Now, if you've got a little more time to spare…
Torchlight comes to us from Runic Games, which includes some of Diablo's and Diablo II's designers. That's fairly evident from the get-go. At its core, Torchlight is a cartoonish Diablo II clone, although that risks glossing over some of Torchlight's more entertaining and well-crafted aspects.
Like Diablo and its ilk, Torchlight can be summed up thusly: the player creates a character from one of three classes (magic, ranged, melee) and proceeds to click their way through randomized dungeons, gaining experience and randomly generated loot, until they reach the end of the plot. All you do as the player is pick which talents to put points in as you level, choose or sell gear, and click on monsters until they die.

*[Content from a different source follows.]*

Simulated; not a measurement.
{"series": "Fe on Ga's site in different crystals, at a charge of 0, as a scatterer of heat", "what_changes": "the host, in order of its own conductivity", "about": "These values are gathered from the members' own records, and the series may have further members that aren't given here. A pair of members is compared in the methods that have both. The methods disagree on it if two put it in opposite orders, each by more than any stated margin, and it's otherwise too close to tell if one is within that margin. Signs are counted likewise. A percentage is null where the mean size is within the margin. Agreement between methods doesn't show that they're right.", "quantities": [{"quantity": "the thermal resistivity that 1e20 defects per cm³ add at 300 K, in m K/kW", "methods_and_checks": ["Each value is from VASP's force constants in that method, our T-matrix for one defect, and phono3py's Boltzmann equation. HSE06 and PBEsol take part of their force constants from r²SCAN, so the three aren't independent. Scattering by free carriers is left out, and for dopants that give them the measured added resistivity is typically four times r²SCAN's. For other impurities r²SCAN's is typically off by a factor of 1.6, either way. Both missed our pass mark of 1.5. Defects nearly always lower the conductivity, so the tally of signs says little here."], "members": [{"member": "α-Ga2O3", "r²SCAN": 0.286, "HSE06": 0.337, "PBEsol": 0.352}, {"member": "β-Ga2O3", "note": "It's at 4i (0.3412, 0, 0.1853).", "r²SCAN": 0.328, "HSE06": 0.336, "PBEsol": 0.493}, {"member": "ordered InGaZnO4", "r²SCAN": 0.28, "HSE06": 0.258, "PBEsol": 0.357}, {"member": "GaAs", "r²SCAN": 4.27, "HSE06": 4.99, "PBEsol": 6.47}, {"member": "GaN", "r²SCAN": 0.448, "HSE06": 0.375, "PBEsol": 0.565}], "agreement": {"all methods": {"on_each_member's_sign": {"agree": 5, "disagree": 0}, "on_each_pair's_order": {"agree": 8, "disagree": 2}}, "HSE06 against r²SCAN": {"on_each_member's_sign": {"agree": 5, "disagree": 0}, "on_each_pair's_order": {"agree": 9, "disagree": 1}, "mean_difference": 0.137, "mean_absolute_difference_as_percent_of_the_mean_size": 15.6, "mean_absolute_difference_in_changes_between_members_as_percent_of_their_mean_size": 20.4}, "PBEsol against r²SCAN": {"on_each_member's_sign": {"agree": 5, "disagree": 0}, "on_each_pair's_order": {"agree": 9, "disagree": 1}, "mean_difference": 0.525, "mean_absolute_difference_as_percent_of_the_mean_size": 46.8, "mean_absolute_difference_in_changes_between_members_as_percent_of_their_mean_size": 53.5}}}, {"quantity": "the fall in the conductivity, as a mean over directions, at 300 K with 1e20 defects per cm³, in per cent", "methods_and_checks": ["Each value is from VASP's force constants in that method, our T-matrix for one defect, and phono3py's Boltzmann equation. HSE06 and PBEsol take part of their force constants from r²SCAN, so the three aren't independent. Scattering by free carriers is left out, and for dopants that give them the measured added resistivity is typically four times r²SCAN's. For other impurities r²SCAN's is typically off by a factor of 1.6, either way. Both missed our pass mark of 1.5. Defects nearly always lower the conductivity, so the tally of signs says little here."], "members": [{"member": "α-Ga2O3", "r²SCAN": 0.5, "HSE06": 0.5, "PBEsol": 0.5}, {"member": "β-Ga2O3", "note": "It's at 4i (0.3412, 0, 0.1853).", "r²SCAN": 0.6, "HSE06": 0.5, "PBEsol": 0.8}, {"member": "ordered InGaZnO4", "r²SCAN": 0.7, "HSE06": 0.7, "PBEsol": 0.8}, {"member": "GaAs", "r²SCAN": 15.4, "HSE06": 18.7, "PBEsol": 18.9}, {"member": "GaN", "r²SCAN": 9.7, "HSE06": 8.2, "PBEsol": 11.3}], "agreement": {"margin": 1.0, "all methods": {"on_each_member's_sign": {"agree": 2, "disagree": 0, "too_close_to_tell": 3}, "on_each_pair's_order": {"agree": 7, "disagree": 0, "too_close_to_tell": 3}}, "HSE06 against r²SCAN": {"on_each_member's_sign": {"agree": 2, "disagree": 0, "too_close_to_tell": 3}, "on_each_pair's_order": {"agree": 7, "disagree": 0, "too_close_to_tell": 3}, "mean_difference": 0.34, "mean_absolute_difference_as_percent_of_the_mean_size": 18.2, "mean_absolute_difference_in_changes_between_members_as_percent_of_their_mean_size": 24.9}, "PBEsol against r²SCAN": {"on_each_member's_sign": {"agree": 2, "disagree": 0, "too_close_to_tell": 3}, "on_each_pair's_order": {"agree": 7, "disagree": 0, "too_close_to_tell": 3}, "mean_difference": 1.08, "mean_absolute_difference_as_percent_of_the_mean_size": 20.1, "mean_absolute_difference_in_changes_between_members_as_percent_of_their_mean_size": 21.9}}}, {"quantity": "the guest's mean stiffness against being moved alone, as a change in per cent from that of the atom that it replaces", "methods_and_checks": ["Each value is from VASP's force constants in that method, our T-matrix for one defect, and phono3py's Boltzmann equation. HSE06 and PBEsol take part of their force constants from r²SCAN, so the three aren't independent. Scattering by free carriers is left out, and for dopants that give them the measured added resistivity is typically four times r²SCAN's. For other impurities r²SCAN's is typically off by a factor of 1.6, either way. Both missed our pass mark of 1.5."], "members": [{"member": "α-Ga2O3", "r²SCAN": -6.0, "HSE06": -1.0, "PBEsol": -8.0}, {"member": "β-Ga2O3", "note": "It's at 4i (0.3412, 0, 0.1853).", "r²SCAN": -6.0, "HSE06": 0.0, "PBEsol": -6.0}, {"member": "ordered InGaZnO4", "r²SCAN": -9.0, "HSE06": -3.0, "PBEsol": -9.0}, {"member": "GaAs", "r²SCAN": -5.0, "HSE06": -10.0, "PBEsol": 0.0}, {"member": "GaN", "r²SCAN": -7.0, "HSE06": -4.0, "PBEsol": -10.0}], "agreement": {"margin": 2.0, "all methods": {"on_each_member's_sign": {"agree": 2, "disagree": 0, "too_close_to_tell": 3}, "on_each_pair's_order": {"agree": 1, "disagree": 4, "too_close_to_tell": 5}}, "HSE06 against r²SCAN": {"on_each_member's_sign": {"agree": 3, "disagree": 0, "too_close_to_tell": 2}, "on_each_pair's_order": {"agree": 1, "disagree": 1, "too_close_to_tell": 8}, "mean_difference": 3.0, "mean_absolute_difference_as_percent_of_the_mean_size": 75.8, "mean_absolute_difference_in_changes_between_members_as_percent_of_their_mean_size": null}, "PBEsol against r²SCAN": {"on_each_member's_sign": {"agree": 4, "disagree": 0, "too_close_to_tell": 1}, "on_each_pair's_order": {"agree": 2, "disagree": 0, "too_close_to_tell": 8}, "mean_difference": 0.0, "mean_absolute_difference_as_percent_of_the_mean_size": 30.3, "mean_absolute_difference_in_changes_between_members_as_percent_of_their_mean_size": null}}}]}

It's surprisingly addictive.
While Torchlight only gives you three classes, each class has three talent trees (to borrow a phrase from another time-sink…) which offer a decent range of variety. You can make a sword-and-board paladin, if that's what blows your skirts up, he'll just be called a Destroyer—the game's name for the fighter character.
There's a plot, but let's be honest; the game is about clicking on monsters and picking things up until you've got the best, coolest-looking gear you possibly can. If that gets old, you can always do the fishing minigame at any of the fishing holes in town or in the various dungeons. There are rare catches, such as items, but the main purpose of fishing is catching food for your pet.
The pet mechanic is easily the coolest thing about this game. Keeping the goal of stomping monsters in the fore, the pet acts as tank, DPS, and/or caster (yes, you can teach your cat to summon zombies), holds excess inventory, and—get ready—can be sent back to town to automatically sell off the gear from wherever you are and return with the money. That's right, no more trudging back in the middle of a dungeon crawl to sell fourteen pairs of old shoes, no choosing between items because you can't carry that stack of healing potions AND the Axe of Ultimate Destruction!
That's just one indication of the focus in this game. Clearly, Runic intended this to be a simple, fun, addictive dungeon-crawler, and they've succeeded admirably.
Buy or Don't Buy: Buy, easily. It's about $20, and makes up for a lack of multiplayer with a robust modding community and literally endless random dungeons. It's not a life-changing epic, but it is the kind of fun you can have in five minutes or two hours without sacrificing attention, brain power, or personal relationships. Runic also plans an MMO based on the game, which may or may not incorporate the single-player version.